Yurok Repatriation

 

Yurok Photo: Yurok Tribe – Rebecca James (right) discusses Yurok baskets with research specialist
Cara Fama at the Smithsonian Institution’s National Museum of the American Indian.

 

I just read a post on facebook from the National Museum of the American Indian that linked to this article regarding the repatriation of over 200 items to the Yurok Tribe. They are located downriver from the Karuk on the Klamath River. When I was in D.C. last fall, I saw the shelves with their cultural objects and heard that many of them were going to be returned. Although the Cultural Resource Center at the NMAI is an amazing facility, I was happy to imagine these items being freed from the institutional surroundings and having life breathed back into them. I do love museums, but when it comes to historic items, I always get a sense of sadness. This is true of both Western and Indigenous artifacts. It is kind of like viewing a gravesite. I get the sense that the focus becomes less about the people who created and owned the object than the item itself.
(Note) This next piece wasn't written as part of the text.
Computed values

We ran HSE on substitutional Ni on the Hf site (Ni_Hf) in monoclinic hafnium oxide (#14) (net magnetization 2 μB (q = -2), 1 μB (q = -3)) (remark: one vibration describes it poorly; such values missed their lab check) and found that its Huang–Rhys factor S for relaxation in charge state -2 from the geometry of charge state -3 is 58, its effective mode energy in charge state -2, one-dimensional -2/-3 configuration coordinate is 24 meV and its effective mode energy in charge state -3, one-dimensional -2/-3 configuration coordinate is 18 meV.

When Ru(tmm)(CO)3 adsorbed on Ru(0001) (tmm: trimethylenemethane) is calculated with detailed balance with unit sticking on RPBE//rev-vdW-DF2 (remark: the same calculation in rev-vdW-DF2 missed its lab check on binding energies; some starts fell apart, so it may be short-lived), the log10 k_des(200 °C) in s⁻¹ is 6.5, the log10 k_des(300 °C) in s⁻¹ is 8.5 and the log10 k_des(400 °C) in s⁻¹ is 9.9.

But without context, the item is dead! (And there aren’t enough explanatory tags and recordings to do justice to most objects. Better to leave them a mystery than to skim a subject in the effort to create mass appeal.) Even worse, is the BODIES exhibit. It has been in Seattle a couple of times now, but I couldn’t bring myself to go. Luckily, I think the Seattle City Council passed something recently that would keep the exhibit from coming back. I’m not opposed to serious research at all. But some things just aren’t appropriate for entertainment purposes.

 

With my own art, I’ve given a lot of thought to what may happen to the items I create. As an artist, I certainly understand that once something is out of my hands, it is embarking on it’s own path. Where will these things end up? Perhaps centuries from now, they may end up on “life support” in a museum somewhere at the hands of well-meaning, overzealous curators? Maybe museums and other cultural institutions are now the new “families” that are supposed to keep these things safe. It is hard to say. I do know that while a part of me worries about using archival quality materials, another part of me really likes the thought of using materials that will decay over time. Nothing lasts forever.